The FBI says this surveillance image shows Chad Schaffner, who they say robbed at least 10 banks this year.
Chad E. Schaffner, who was released from Indiana's prison system last year following an armed robbery conviction, was identified as the man on the billboards, making him a suspect in the robberies in Kentucky, North Carolina, South Carolina and Tennessee, the FBI said Thursday.
Schaffner may have been in the Morristown, Tennessee, area this week, according to a criminal complaint filed in federal court. A woman believed to have had a brief relationship with him alleges he was in her Morristown-area apartment and threatened to kill her children if she told authorities he was there, an FBI special agent says in the complaint.
The FBI posted photos of the robberies, occurring from May to last week, on electronic billboards in eight Southern states, in part because the robber made no apparent attempt to cover his face. Surveillance images showed a man with tattooed arms, close-cropped hair and a goatee pointing a pistol.
The FBI posted the images as part of a partnership with owners of electronic billboards.
"This case is an emblematic example of the importance of public/private sector alliances in bringing criminals to justice in today's information age," Richard Lambert, special agent in charge of the FBI's Knoxville, Tennessee, division, said in a news release Thursday.
No one was hurt in the robberies, but Schaffner, who turns 37 on Monday, should be considered armed and dangerous, the FBI said.
"This guy has made no effort to hide the gun," FBI agent Kevin Keithley said earlier this week, before Schaffner was named a suspect. "He has threatened the use of it in every bank robbery he has committed. He has put the gun in the faces of tellers, threatened to use the gun against them."
Schaffner is white and about 6 feet tall, weighs 200 pounds, and has brown hair, brown eyes and tattoos on his forearms, the FBI said. He may be driving a black 1994 GMC Jimmy pickup truck with Tennessee license plate 360 WLN or a red 1994 Chevrolet S10 pickup with South Carolina license plate EVE 177, according to the FBI.
Anyone with information on his whereabouts should call the FBI or local law enforcement, the FBI said.
The last two bank robberies happened in Morristown and Jefferson City, Tennessee, on August 18. On Tuesday -- a day after the billboards started showing images of the robberies -- a man told the FBI that Schaffner was in the Morristown area at the time of the last two holdups, according to the complaint filed in court.
The man said he'd known Schaffner for about two months, the complaint says.
FBI agents also twice interviewed the Morristown-area woman this week, having heard she'd had a two-week relationship with Schaffner, according to the complaint. During the first interview, she told agents outside her apartment that she didn't know him, the complaint says.
The next day, she told authorities that she did know Schaffner, and that he had been in her apartment with her children while she talked with the agents outside, the complaint says. She said he threatened to kill the children if she told the agents about him, according to the complaint.
She told authorities that after the agents left, Schaffner left the area in a vehicle, according to the complaint.

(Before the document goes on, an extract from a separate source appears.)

Calculated properties

We ran LAK on r2SCAN geometries on an In atom (bonded to 5 O; 2.75 Å from the defect) at interstitial H (charge +1; as a hydroxyl; nearest metals In at 2.6 Å, Zn at 2.6 Å, Ga at 2.7 Å, In at 2.8 Å and Zn at 2.8 Å) in underdense amorphous InGaZnO<sub>4</sub> of density 5.24 g/cm³ (remark: such values missed their lab check, which had only other elements; a learned potential made the glass) and found that its indium-115 quadrupolar coupling C_Q is -204 MHz. We ran HSE06 on r2SCAN geometries on an In atom (bonded to 4 O; 3.86 Å from the defect) at an O vacancy (charge 0; the missing O was bonded to 1 In, 1 Ga and 1 Zn; nearest metals Ga at 1.5 Å, Zn at 1.7 Å, In at 2.4 Å, Zn at 3.2 Å and In at 3.7 Å) in non-crystalline In–Ga–Zn oxide with [In]:[Ga]:[Zn] = 5:1:6 (remark: such values missed their lab check, which had only other elements; a learned potential made the glass) and found that its indium-115 quadrupolar coupling C_Q is 306 MHz.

A warrant was issued Thursday for Schaffner's arrest. He has been charged in U.S. District Court in Tennessee's eastern district with two counts of bank robbery and two counts of use of a firearm during a bank robbery.
Schaffner was released from an Indiana prison in December, the FBI said. He was convicted of armed robbery in Indianapolis, Indiana, and sentenced in June 2008.
He has several other convictions in Indiana, including for burglary, armed robbery, resisting law enforcement and purchase of a handgun without a license, according to the Indiana Department of Correction.